While ice has forced some turbines to shut down just as a brutal cold wave drives record electricity demand, wind only comprises 25% of the state’s energy mix this time of year. The majority of outages overnight were plants fueled by natural gas, coal and nuclear, which together make up more than two-thirds of power generation during winter.

“The wind is not solely to blame,” said Wade Schauer, research director of Americas power and renewables at Wood Mackenzie. He estimates that about 27 gigawatts of coal, nuclear and gas capacity is unavailable, in part because the cold has driven up demand for natural gas for heating. “That’s the bigger problem.”

The blackouts, which are spreading from Texas across the Great Plains, have reignited the debate about the reliability of intermittent wind and solar power as the U.S. seeks to accelerate the shift to carbon-free renewable energy. Rolling outages in California last summer were blamed in part on the retirement of gas plants as the state pursued an aggressive clean-energy agenda.
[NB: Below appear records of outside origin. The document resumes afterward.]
Relaxed structures from a DFT study of interstitial H near the interface of Hf0.5Zr0.5O2/SiO2 on Si(001)

They can include metastable forms and reference structures, such as a clean host or a free molecule. Learned potentials proposed many of the starting structures, and made any amorphous part.

A periodic cell (H5Hf17O130Si122Zr16, charge +1), relaxed in r2SCAN:
290
Lattice="10.8885 0 0 0 10.8885 0 1.0861 -0.355 38.0228" pbc="T T T"
O 2.88 2.733 0.107
O 8.355 8.131 0.209
Si 4.056 3.861 0.289
Si 9.496 9.29 0.287
Si 1.619 1.74 0.429
Si 2.035 7.066 0.392
Si 4.135 9.397 0.429
Si 7.535 1.812 0.595
Si 9.201 3.6 0.621
Si 7.248 6.995 0.576
Si 2.857 0.062 1.624
Si 0.277 8.166 1.561
Si 8.515 0.038 1.736
Si 5.698 2.798 1.667
Si 3.058 5.474 1.726
Si 8.352 5.398 1.847
Si 5.66 8.221 1.775
Si 0.132 2.785 1.858
Si 4.297 1.393 2.99
Si 9.827 6.815 3.028
Si 1.561 9.548 3.017
Si 1.59 4.173 3.082
Si 4.369 6.815 3.144
Si 7.065 9.596 3.073
Si 9.816 1.317 3.208
Si 6.95 4.116 3.183
Si 5.657 0.048 4.404
Si 2.955 2.753 4.391
Si 2.94 8.202 4.403
Si 8.434 8.184 4.391
Si 0.285 -0.033 4.509
Si 8.376 2.719 4.459
Si 0.252 5.505 4.463
Si 5.67 5.482 4.555
Si 1.634 1.389 5.806
Si 7.008 1.38 5.804
Si 4.275 4.096 5.82
Si 9.761 4.108 5.792
Si 1.599 6.862 5.806
Si 7.085 6.853 5.823
Si 9.763 9.518 5.814
Si 4.312 9.558 5.78
Si 8.387 0.012 7.134
Si 0.239 2.744 7.15
Si 2.977 0.033 7.176
Si 5.661 2.747 7.157
Si 2.937 5.486 7.156
Si 8.419 5.466 7.18
Si 0.231 8.176 7.181
Si 5.688 8.207 7.156
Si 4.339 1.395 8.541
Si 9.741 1.377 8.495
Si 1.585 4.131 8.511
Si 7.023 4.1 8.516
Si 4.32 6.824 8.512
Si 1.594 9.545 8.518
Si 7.052 9.562 8.524
Si 9.768 6.824 8.555
Si 11.079 -0.006 9.849
Si 5.716 0.04 9.887
Si 8.369 2.722 9.87
Si 2.978 2.799 9.855
Si 5.672 5.461 9.882
Si 11.12 5.458 9.903
Si 2.973 8.194 9.875
Si 8.391 8.193 9.898
Si 1.584 1.395 11.094
Si 9.704 4.1 11.214
Si 1.605 6.836 11.238
Si 7.011 6.832 11.243
Si 4.374 9.551 11.215
Si 7.049 1.374 11.306
Si 4.339 4.119 11.292
Si 9.727 9.552 11.289
Si 2.988 0.099 12.422
Si 11.08 2.67 12.452
Si 2.984 5.528 12.624
Si 8.361 5.477 12.595
Si 5.699 8.198 12.649
Si 11.13 8.188 12.601
Si 8.349 -0.023 12.718
Si 5.699 2.742 12.679
Si 1.547 4.055 13.73
Si 1.688 9.622 13.768
Si 4.301 1.323 13.953
Si 9.805 1.341 13.95
Si 7.033 4.138 14.049
Si 9.751 6.83 13.957
Si 4.271 6.933 14.064
Si 7.016 9.499 14.175
Si 2.641 2.527 15.08
Si 10.959 5.198 15.095
Si 0.577 0.199 15.185
Si 8.75 2.989 15.208
Si 3.296 8.783 15.242
Si 5.866 5.782 15.328
Si 5.109 10.413 15.268
Si 8.25 7.863 15.475
O 1.588 1.403 15.641
O 9.868 4.098 15.715
O 7.073 6.779 15.797
H 0.866 5.826 16.174
O 3.076 3.347 16.419
O 8.186 2.216 16.538
O 11.213 10.259 16.586

N 5.445 0.707 7.364
Ga 7.386 0.713 7.35
N 0.274 3.884 7.367
Ga 2.229 3.877 7.352
N 5.445 3.881 7.364
Ga 7.386 3.875 7.35
N 0.273 7.059 7.356
N 5.438 7.059 7.367
N 2.857 0.711 9.195
Ga 4.813 0.715 9.191
N 8.033 0.705 9.197
Ga 9.968 0.76 9.178
Ga 9.968 3.828 9.178
N 2.857 3.877 9.195
Ga 4.813 3.873 9.191
N 8.033 3.882 9.197
N 2.833 7.059 9.198
Ga 4.813 7.059 9.198
N 8.066 7.06 9.198
Ta 10.012 7.059 9.2
N 0.278 2.294 10.127
Ga 2.234 2.294 10.13
N 5.445 2.294 10.118
Ga 7.386 2.294 10.131
Ga 2.293 5.447 10.137
N 0.275 5.461 10.124
N 5.438 5.473 10.117
N 5.438 8.646 10.117
N 0.275 8.658 10.124
Ga 2.292 8.671 10.137
Ga 7.365 5.422 10.152
Ga 7.365 8.697 10.152
N 2.864 2.294 11.952
Ga 4.814 2.294 11.968
N 8.037 2.294 11.95
Ga 9.981 2.294 11.976
N 2.862 5.47 11.96
Ga 4.817 5.469 11.98
N 8.037 5.471 11.952
Ga 9.972 5.456 12.04
N 2.862 8.649 11.959
Ga 4.817 8.649 11.98
N 8.037 8.648 11.952
Ga 9.972 8.663 12.04
N 0.283 3.875 12.876
Ga 2.231 3.875 12.887
N 5.452 3.881 12.87
Ga 7.391 3.873 12.888
N 0.279 7.059 12.87
Ga 2.229 7.059 12.886
N 5.45 7.059 12.872
Ga 7.388 7.059 12.888
N 0.283 10.244 12.876
Ga 2.231 10.244 12.887
N 5.452 10.237 12.87
Ga 7.391 10.245 12.888
N 2.882 3.882 14.702
Ga 4.822 3.881 14.735
N 8.057 3.882 14.7
Ga 9.995 3.878 14.747
N 2.88 7.059 14.7
Ga 4.821 7.059 14.738
N 8.056 7.059 14.698
N 2.882 10.236 14.702
Ga 4.822 10.237 14.735
N 8.057 10.236 14.7
Ga 9.995 10.24 14.747
Ga 9.994 7.059 14.751
N 0.281 2.294 15.599
Ga 2.26 2.294 15.605
N 5.452 2.294 15.595
Ga 7.429 2.294 15.603
N 0.279 5.47 15.595
Ga 2.259 5.47 15.603
N 5.451 5.471 15.595
Ga 7.428 5.47 15.601
N 0.279 8.649 15.595
Ga 2.259 8.649 15.603
N 5.451 8.648 15.595
Ga 7.428 8.648 15.602
N 2.326 2.294 17.532
N 7.5 2.294 17.529
N 2.325 5.471 17.53
N 7.5 5.471 17.529
N 2.325 8.648 17.53
N 7.5 8.648 17.529
Ga 0.348 2.294 17.555
Ga 5.52 2.294 17.551
Ga 0.348 5.47 17.554
Ga 5.52 5.471 17.551
Ga 0.348 8.648 17.553
Ga 5.52 8.648 17.551
Ga 2.953 3.883 18.416
N 4.892 3.882 18.423
Ga 8.127 3.882 18.415
N 10.066 3.882 18.423
Ga 2.953 7.059 18.416
N 4.892 7.059 18.423
Ga 8.126 7.059 18.415
N 10.066 7.059 18.422
Ga 2.953 10.236 18.416
N 4.892 10.236 18.423
Ga 8.127 10.236 18.415
N 10.066 10.236 18.423
Ga 0.367 3.882 20.268
N 2.313 3.882 20.252

Relaxed structures from a DFT study of a regular O atom near the interface of amorphous Al2O3 on amorphous InGaZnO4

They can include metastable forms and reference structures, such as a clean host or a free molecule. Learned potentials proposed many of the starting structures, and made any amorphous part.

A reaction's end (Al52Ga20HIn20O158Zn20, charge +1), relaxed in r2SCAN:
271
Lattice="11 0 0 0 11 0 0 0 25.6374" pbc="T T T"
O 7.6 9.464 0.233
O 0.298 9.905 0.233
Ga 8.268 3.657 0.357
In 2.568 3.923 0.514
Zn 6.921 0.232 0.589
Zn 3.55 0.528 0.664
O 5.72 7.191 0.656
In 9.448 9.041 1.018
O 9.015 5.222 1.075
Ga 5.716 5.306 1.068
In 10.972 6.108 1.122
In 3.606 7.499 1.074
O 1.415 7.697 1.11
O 5.94 3.158 1.221
O 3.864 5.363 1.328
O 3.382 9.812 1.614
O 0.417 0.966 1.746
O 3.126 2.175 1.655
O 8.997 2.569 1.72
Zn 10.9 2.878 1.655
Zn 1.505 9.614 1.804
O 0.927 4.427 2.144
O 5.93 0.21 2.339
O 9.681 7.469 2.481
O 8.919 10.45 2.549
Ga 5.848 2.034 2.617
O 6.435 5.551 2.837
Zn 8.472 5.719 2.916
Ga 10.465 0.267 3.121
O 4.38 7.697 3.093
Ga 2.877 1.999 3.449
O 0.475 9.678 3.472
In 4.274 9.851 3.525
Zn 8.823 2.732 3.644
O 1.117 6.673 3.657
O 4.64 2.649 3.898
Zn 5.016 4.676 3.909
Ga 1.348 4.825 3.931
Ga 10.794 7.917 3.892
O 7.113 1.883 4.037
In 7.473 10.759 4.025
O 2.949 0.358 4.238
O 9.33 4.463 4.239
Zn 2.935 7.066 4.248
O 1.6 2.952 4.313
In 6.078 7.311 4.336
O 3.226 5.131 4.494
O 10.091 1.329 4.572
O 6.011 9.431 4.602
O 7.987 6.908 4.985
Zn 1.613 10.13 5.041
O 2.975 8.786 5.099
Ga 5.78 2.491 5.543
O 6.215 4.293 5.468
Zn 0.171 2.888 5.677
O 10.677 8.135 5.679
O 0.869 4.893 5.842
O 8.439 10.156 5.838
In 8.301 4.986 5.944
O 5.039 6.777 6.106
In 2.816 4.085 6.346
O 6.773 1.407 6.637
O 4.179 2.407 6.585
In 8.796 8.14 6.648
In 9.82 0.499 6.692
Zn 0.37 6.541 6.696
O 0.851 10.722 6.712
In 3.898 8.268 6.92
Zn 2.861 0.943 6.97
O 9.793 2.603 7.064
O 1.566 2.531 7.171
O 4.289 10.385 7.166
O 9.508 6.204 7.345
Zn 5.664 5.401 7.413
In 6.69 10.51 7.441
O 1.806 7.666 7.576
O 7.452 4.449 7.777
O 7.071 8.522 7.771
H 6.093 1.782 7.889
Ga 0.868 9.28 7.892
O 3.932 4.6 8.03
O 8.522 0.368 8.396
In 8.123 2.557 8.489
O 10.16 8.884 8.452
Ga 4.211 2.848 8.657
O 5.97 2.211 8.813
In 0.291 3.049 8.792
O 3.362 1.155 9.032
Zn 8.573 5.526 9.004
O 4.25 8.362 9.028
Ga 4.011 10.271 9.054
O 5.922 6.089 9.305
O 2.045 9.768 9.28
O 0.03 1.075 9.444
O 9.483 3.84 9.627
Zn 2.286 7.651 9.583
O 5.843 10.43 9.598
In 6.325 8.13 9.694
O 1.66 3.957 10.039
Zn 1.739 0.514 10.065
Ga 9.985 7.942 10.066
O 8.335 7.066 10.21
In 9.436 0.202 10.399
Ga 4.673 5.331 10.39
O 0.499 6.988 10.374
Zn 6.115 1.174 10.541
O 4.396 3.496 10.466
O 7.982 1.713 10.605
O 3.193 6.459 10.783
Ga 2.771 3.096 11.306
O 9.756 9.362 11.271
In 1.14 5.408 11.626
O 2.177 1.419 11.679
In 9.166 3.032 11.69
O 3.36 9.383 11.847
O 5.886 8.538 11.938
Zn 7.517 6.352 11.973
Ga 4.213 7.557 11.986
O 5.426 5.975 12.054
O 5.213 1.212 12.214
O 10.993 3.646 12.277
O 8.127 4.639 12.438
O 10.073 1.004 12.468
Zn 4.914 10.353 12.488
O 2.732 4.311 12.655
Ga 0.869 1.237 12.946
Ga 9.786 8.951 13.081
O 8.28 7.799 13.212
Ga 2.245 9.107 13.315
Zn 4.338 4.928 13.442
O 0.514 8.278 13.42
O 3.237 7.362 13.505
O 0.411 5.652 13.622
Ga 5.936 2.039 13.654
O 7.796 2.198 13.711
Ga 6.669 8.468 13.775
O 1.477 10.752 13.86
O 5.864 3.842 13.982
Al 0.037 3.995 14.084
Al 7.725 4.092 14.065
O 6.215 10.216 14.075
O 0.79 2.384 14.341
O 9.491 10.004 14.553
Al 0.586 6.99 14.661
In 9.305 1.126 14.766
O 9.394 3.774 14.853
O 7.447 5.611 15.039
O 3.075 9.253 15.092
O 5.709 7.635 15.216
O 4.112 5.714 15.347
Al 3.613 7.527 15.319
O 5.316 1.479 15.351
O 10.168 7.284 15.641
Al 1.902 10.465 15.605
O 1.946 6.772 15.711
Al 6.168 10.96 15.68
O 3.046 3.396 15.777
Al 5.811 5.729 15.829
O 0.661 4.263 15.981
Al 9.794 9.035 16.043
Al 1.375 2.513 16.061
Al 2.438 5.05 16.055
Al 8.602 6.534 16.076
O 7.82 0.336 16.209
O 2.234 1.006 16.288
O 8.146 8.311 16.326
Al 4.579 2.781 16.387
O 0.438 9.706 16.358
O 10.501 1.879 16.512
Al 9.772 3.575 16.675
O 5.726 4.13 16.763
O 5.501 9.779 16.796
Al 6.488 8.257 16.932
O 8.047 2.823 17.246
O 8.91 5.159 17.189
O 3.935 7.679 17.281
O 6.657 6.426 17.355
Al 7.256 4.338 17.624
O 2.711 10.186 17.707
Al 7.885 1.162 17.775
O 2.493 5.214 17.829
Al 4.162 9.325 17.848
O 4.284 1.956 17.908
O 1.526 2.6 18.036
Al 2.622 1.069 18.13
Al 0.969 9.605 18.068
Al 2.711 6.879 18.323
O 10.31 3.536 18.488
O 1.36 7.965 18.543
O 6.467 0.548 18.638
Al 10.866 1.802 18.622
O 10.173 9.115 18.554
Al 1.149 4.312 18.656
O 6.728 8.521 18.712
O 0.85 0.224 18.823
O 9.3 0.832 18.767
O 0.117 5.763 18.894
Al 7.195 6.809 19.148
Al 9.449 5.067 19.204
O 7.452 4.766 19.329
O 8.934 6.855 19.315
Al 10.688 7.459 19.265
Al 5.104 1.539 19.459
O 4.537 9.36 19.632
Al 9.466 10.316 19.655
Al 6.367 9.989 19.788
O 3.326 0.918 19.878
O 3.444 6.743 19.933
O 1.88 4.247 20.348
O 0.439 1.934 20.435
O 5.979 2.822 20.449
O 5.94 6.406 20.35
O 7.979 10.184 20.509
Al 0.96 0.216 20.708
Al 4.83 7.779 20.731
Al 6.15 4.641 20.791
O 2.062 9.775 20.847
O 5.554 0.374 20.875
O 9.761 4.723 20.931
Al 3.745 10.502 20.932
O 0.101 7.492 20.997
Al 2.948 5.483 21.062
O 10.434 10.382 21.085
Al 1.294 3 21.479
O 6.184 8.794 21.463
O 4.377 4.59 21.653
Al 6.592 1.676 21.808
Al 0.051 5.789 21.797
Al 1.663 8.18 21.762
O 3.604 8.227 22.008
Al 7.586 9.618 22.132
O 8.266 2.342 22.232
O 1.813 6.281 22.154
O 7.191 4.855 22.305
Al 8.881 4.194 22.386
O 0.993 0.49 22.528
O 2.691 2.472 22.512
O 0.409 3.96 22.633
O 3.858 10.934 22.753
Al 4.143 3.382 22.933
Al 10.609 10.244 22.867
O 6.989 0.11 23.003
O 9.055 9.071 22.99
O 5.612 2.406 23.133
O 9.789 5.928 23.086
Al 2.465 0.864 23.302
O 0.776 8.868 23.268
O 5.039 6.437 23.634
Al 4.163 7.909 23.628
Al 6.587 5.741 23.723
Al 9.284 7.452 23.747
Al 5.347 10.829 23.717
Al 8.714 1.719 23.845
O 9.998 0.52 24.189
O 9.301 3.524 24.211
O 7.598 7.142 24.213
O 5.382 9.127 24.242
Al 0.085 3.927 24.331
O 4.064 3.461 24.712
O 2.857 8.067 24.769
O 2.145 0.552 24.967
Al 5.718 2.644 25.031
Al 1.07 8.386 24.991
O 6.67 4.575 25.113
O 5.198 0.801 25.22
O 7.516 1.93 25.168
O 1.026 5.133 25.186
O 10.294 7.643 25.205
Al 6.573 8.217 25.194
O 0.543 2.576 25.374
Al 0.438 0.744 25.504

A reaction's end (Al52Ga20HIn20O158Zn20, charge +1), relaxed in r2SCAN:
271
Lattice="11 0 0 0 11 0 0 0 25.6374" pbc="T T T"
O 7.556 9.465 0.236
O 0.262 9.909 0.247
Ga 8.28 3.724 0.307
In 2.55 3.926 0.486
Zn 3.51 0.529 0.647
Zn 6.907 0.231 0.665
O 5.682 7.194 0.69
Ga 5.67 5.285 1.037
O 8.948 5.31 1.072
In 10.922 6.132 1.111
In 3.534 7.487 1.098
O 1.365 7.708 1.127
In 9.4 9.082 1.055
O 5.826 3.179 1.168
O 3.822 5.358 1.321
O 3.044 2.177 1.637
O 9.049 2.644 1.621
O 3.315 9.823 1.596
Zn 10.958 2.886 1.657
O 0.365 0.956 1.757
Zn 1.441 9.622 1.851
O 0.883 4.492 2.186
O 5.828 0.234 2.389
O 9.68 7.515 2.506
O 8.785 10.54 2.533
Ga 5.78 2.08 2.572
O 6.373 5.511 2.817
Zn 8.466 5.781 2.929
Ga 10.361 0.268 3.127
O 4.224 7.714 3.109
Ga 2.808 2.003 3.434
Zn 8.829 2.826 3.521
O 0.431 9.717 3.542
In 4.24 9.884 3.483
O 1.124 6.765 3.783
O 7.122 2.059 3.859
O 4.566 2.659 3.876
Zn 4.931 4.674 3.917
Ga 1.322 4.908 3.962
Ga 10.743 7.963 3.96
In 6.043 7.291 4.108
O 2.894 0.358 4.208
In 7.323 10.895 4.183
O 9.323 4.511 4.252
O 1.628 3.025 4.357
O 10.089 1.438 4.525
Zn 2.914 7.148 4.497
O 3.186 5.196 4.581
O 5.938 9.353 4.6
O 7.93 6.899 4.859
Zn 1.626 10.144 5.108
O 3.069 8.878 5.296
Ga 5.719 2.428 5.471
O 6.136 4.244 5.464
O 8.719 10.08 5.516
Zn 0.088 2.923 5.63
O 10.551 8.093 5.75
O 0.766 4.878 5.89
In 8.192 4.996 5.901
O 6.494 0.868 5.992
O 5.167 6.818 6.001
In 2.732 4.041 6.343
In 8.545 8.235 6.497
In 9.784 0.493 6.555
O 4.168 2.399 6.614
Zn 0.119 6.489 6.715
In 4.544 8.593 6.785
O 0.799 10.676 6.78
Zn 2.775 0.938 7.131
O 9.745 2.575 7.067
O 1.497 2.487 7.166
Zn 5.641 5.429 7.292
O 9.198 6.341 7.361
O 4.103 10.504 7.606
O 7.375 4.336 7.716
O 1.511 7.532 7.664
O 6.814 8.848 7.698
In 6.267 10.963 7.833
O 3.942 4.681 7.957
Ga 0.817 9.215 7.954
O 8.38 0.389 8.198
In 8.111 2.547 8.524
Ga 4.489 2.968 8.469
O 6.04 1.952 8.728
O 10.104 9.095 8.705
In 0.218 3.093 8.766
O 4.309 8.085 8.89
Zn 8.374 5.516 9.019
O 3.234 1.592 9.152
O 6.117 6.023 9.254
Zn 2.282 6.978 9.274
O 1.937 9.838 9.351
H 3.932 1.037 9.533
O 10.887 1.184 9.56
O 9.403 3.857 9.643
Ga 3.778 9.707 9.555
In 6.407 8.085 9.656
O 5.527 10.42 9.947
O 1.65 4.02 9.951
In 9.356 10.922 10.049
Zn 1.559 0.526 10.109
O 8.342 7.118 10.249
Ga 10.041 7.914 10.18
O 4.581 3.495 10.359
Ga 4.864 5.311 10.393
O 0.486 6.85 10.385
Zn 6.109 1.434 10.639
O 8.048 1.522 10.596
O 3.333 6.384 10.702
Ga 2.857 3.096 11.085
O 9.795 9.374 11.357
O 2.166 1.477 11.615
O 3.466 9.355 11.63
In 9.202 2.845 11.727
In 1.112 5.313 11.657
Ga 4.296 7.486 11.937
O 5.968 8.466 11.925
Zn 7.653 6.316 12.035
O 5.512 5.936 12.062
O 5.172 1.25 12.253
O 10.98 3.622 12.301
Zn 5.152 10.325 12.261
O 8.147 4.537 12.393
O 2.818 4.272 12.489
O 10.118 1.034 12.726
Ga 0.94 1.315 12.974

In Texas, where 25 gigawatts of wind capacity feeds into the state’s main power grid, wind can sometimes produce as much as 60% of total electricity. But because wind power tends to ebb in the winter, the grid operator typically assumes that the turbines will generate only about 19% to 43% of their maximum output.

“We are seeing wind generation down 60% week-over-week,” said Matt Hoza, manager of energy analysis at BTU Analytics. That’s despite the fact wind and solar that are operating “in a very advantageous position” as power prices topped $1,000 a megawatt-hour. The situation raises questions about the grid’s preparedness. “Grid demand is so much higher than we’ve really built the system for in the  wintertime,” said Joshua Rhodes, a research associate at the University of Texas at Austin.